Burwell v. Hobby Lobby Stores, Inc.

Citation

573 U.S. 682 (2014)

Facts

The Affordable Care Act required employer-sponsored health plans to cover contraceptive methods approved by the FDA. HHS regulations mandated coverage of all FDA-approved contraceptives. Hobby Lobby and other closely held corporations with sincere religious objections to certain contraceptives — specifically those they believed could prevent implantation of a fertilized egg — challenged the mandate under the Religious Freedom Restoration Act (RFRA).

Issue

Does RFRA apply to closely held for-profit corporations, and if so, does the contraceptive mandate substantially burden their religious exercise without being the least restrictive means of advancing a compelling governmental interest?

Holding

Yes on both questions. The Court held RFRA applies to closely held corporations; the mandate substantially burdened the corporations’ religious exercise; and the government failed to show it used the least restrictive means because it could have paid for contraceptives directly (as it already did for exempted religious nonprofits).

Rule / Doctrine

RFRA test: a government action that substantially burdens a person’s sincere religious exercise must be the least restrictive means of serving a compelling governmental interest.

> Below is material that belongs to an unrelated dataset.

products side by side, and their lowest form can lie well under it. Against 10 measured activation energies of H₂'s reaction with dangling bonds and of the H's loss, with zero-point terms, HSE06 was 0.35 eV off on average (16% of their size). That missed our marks, but beat predicting no change between like cases. The others' mean misses were: HISS 0.36 eV (17%), r²SCAN 0.39 eV (18%). At the Si and Ge of a channel, its barriers counted from H₂ in the gas were on average 0.33 eV too low (21%), and its energies to free an H atom 0.48 eV too high (18%). Those are all in Si, SiGe, SiC or SiO₂, and no other material's, passivant's or step's energy was checked."}, {"for": ["HF", "H₂O", "NH₃"], "about": "Plane-wave PAW DFT, with waves that fade out about a cutoff of 510 eV and end at 561, the one k-point (¼, ¼, ¼) and 0.01 eV of Gaussian smearing. A learned potential proposed each route, and r²SCAN and HSE06 each relaxed its ends and its elastic band. The other hybrids are single points on HSE06's path, and the other functionals on r²SCAN's. Each member has its own lowest route, so the partner atoms can differ, as well as what the series changes. A route has a start and an end. Each is this route's own local minimum, with the reactants or the products side by side, and their lowest form can lie well under it. A site alone was relaxed once from the clean stack's structure, with no search for lower forms. A separate search found a neutral form over 0.1 eV lower in HSE06 for 36 of 135 vacancies and 2 of 177 dangling bonds, by 0.55 eV on average (43% of the top's height over the separated parts) and up to 1.8. Against 10 measured activation energies of H₂'s reaction with dangling bonds and of the H's loss, with zero-point terms, HSE06 was 0.35 eV off on average (16% of their size). That missed our marks, but beat predicting no change between like cases. The others' mean misses were: HISS 0.36 eV (17%), r²SCAN 0.39 eV (18%). At the Si and Ge of a channel, its barriers counted from H₂ in the gas were on average 0.33 eV too low (21%), and its energies to free an H atom 0.48 eV too high (18%). Those are all in Si, SiGe, SiC or SiO₂, and no other material's, passivant's or step's energy was checked."}], "members": [{"member": "H that leaves", "note": "The step is Si–H–Si → Si–Si + H on a nearby anion, in a cell of charge +1. In r²SCAN another route's end, with the products placed otherwise, lies 0.06 eV under this one's, so the barrier from there is that much higher.", "HSE06": 0.76, "HISS": 0.86, "r²SCAN": 0.9}, {"member": "HF", "note": "The step is Si–Si + HF → Si–F + H–Si.", "HSE06": -0.45, "HISS": -0.5, "r²SCAN": -0.54, "r²SCAN+rVV10": -0.51, "RPBE": -0.52}, {"member": "H₂O", "note": "The step is Si–Si + H₂O → Si–OH + H–Si.", "HSE06": 1.61, "HISS": 1.61, "r²SCAN": 1.53, "r²SCAN+rVV10": 1.56, "RPBE": 1.62}, {"member": "NH₃", "note": "The step is Si–Si + NH₃ → Si–NH₂ + H–Si.", "HSE06": 2.46, "HISS": 2.48, "r²SCAN": 2.4, "r²SCAN+rVV10": 2.42, "RPBE": 2.55}], "agreement": {"margin": 0.05, "all methods": {"on_each_member's_sign": {"agree": 4, "disagree": 0}, "on_each_pair's_order": {"agree": 6, "disagree": 0}}, "HISS against HSE06": {"on_each_member's_sign": {"agree": 4, "disagree": 0}, "on_each_pair's_order": {"agree": 6, "disagree": 0}, "mean_difference": 0.0175, "mean_absolute_difference_as_percent_of_the_mean_size": 3.2, "mean_absolute_difference_in_changes_between_members_as_percent_of_their_mean_size": 4.9}, "r²SCAN against HSE06": {"on_each_member's_sign": {"agree": 4, "disagree": 0}, "on_each_pair's_order": {"agree": 6, "disagree": 0}, "mean_difference": -0.0225, "mean_absolute_difference_as_percent_of_the_mean_size": 7.0, "mean_absolute_difference_in_changes_between_members_as_percent_of_their_mean_size": 7.4}, "r²SCAN+rVV10 against HSE06": {"on_each_member's_sign": {"agree": 3, "disagree": 0}, "on_each_pair's_order": {"agree": 3, "disagree": 0}, "mean_difference": -0.05, "mean_absolute_difference_as_percent_of_the_mean_size": 3.3, "mean_absolute_difference_in_changes_between_members_as_percent_of_their_mean_size": 0.7}, "RPBE against HSE06": {"on_each_member's_sign": {"agree": 3, "disagree": 0}, "on_each_pair's_order": {"agree": 3, "disagree": 0}, "mean_difference": 0.01, "mean_absolute_difference_as_percent_of_the_mean_size": 3.8, "mean_absolute_difference_in_changes_between_members_as_percent_of_their_mean_size": 5.5}}}, {"quantity": "the top's height over the separated reactants, with the site neutral, any molecule in the gas and any carrier at the band edge of Si₀.₇₅Ge₀.₂₅, in eV", "methods_and_checks": ["Plane-wave PAW DFT, with waves that fade out about a cutoff of 510 eV and end at 561, the one k-point (¼, ¼, ¼) and 0.01 eV of Gaussian smearing. A learned potential proposed each route, and r²SCAN and HSE06 each relaxed its ends and its elastic band. The other hybrids are single points on HSE06's path, and the other functionals on r²SCAN's. Each member has its own lowest route, so the partner atoms can differ, as well as what the series changes. A route has a start and an end. Each is this route's own local minimum, with the reactants or the products side by side, and their lowest form can lie well under it. A site alone was relaxed once from the clean stack's structure, with no search for lower forms. A separate search found a neutral form over 0.1 eV lower in HSE06 for 36 of 135 vacancies and 2 of 177 dangling bonds, by 0.55 eV on average (43% of the top's height over the separated parts) and up to 1.8. Against 10 measured activation energies of H₂'s reaction with dangling bonds and of the H's loss, with zero-point terms, HSE06 was 0.35 eV off on average (16% of their size). That missed our marks, but beat predicting no change between like cases. The others' mean misses were: HISS 0.36 eV (17%), r²SCAN 0.39 eV (18%). At the Si and Ge of a channel, its barriers counted from H₂ in the gas were on average 0.33 eV too low (21%), and its energies to free an H atom 0.48 eV too high (18%). Those are all in Si, SiGe, SiC or SiO₂, and no other material's, passivant's or step's energy was checked."], "members": [{"member": "HF", "note": "The step is Si–Si + HF → Si–F + H–Si.", "HSE06": 1.68, "HISS": 1.73, "r²SCAN": 1.26, "r²SCAN+rVV10": 1.09, "RPBE": 1.88}, {"member": "H₂O", "note": "The step is Si–Si + H₂O → Si–OH + H–Si.", "HSE06": 1.85, "HISS": 1.95, "r²SCAN": 1.56, "r²SCAN+rVV10": 1.37, "RPBE": 2.13}, {"member": "NH₃", "note": "The step is Si–Si + NH₃ → Si–NH₂ + H–Si.", "HSE06": 2.14, "HISS": 2.23, "r²SCAN": 1.88, "r²SCAN+rVV10": 1.64, "RPBE": 2.53}], "agreement": {"margin": 0.05, "all methods": {"on_each_member's_sign": {"agree": 3, "disagree": 0}, "on_each_pair's_order": {"agree": 3, "disagree": 0}}, "HISS against HSE06": {"on_each_member's_sign": {"agree": 3, "disagree": 0}, "on_each_pair's_order": {"agree": 3, "disagree": 0},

The Court declined to decide whether for-profit corporations have constitutional Free Exercise Clause rights — the holding rests entirely on statutory RFRA grounds.

Significance

Hobby Lobby significantly extended the scope of religious accommodation by holding that closely held corporations can assert RFRA claims. It avoided the constitutional Free Exercise question while expanding the practical reach of religious exemptions in the employment context. The decision generated major debate about corporate religious identity and the limits of accommodation.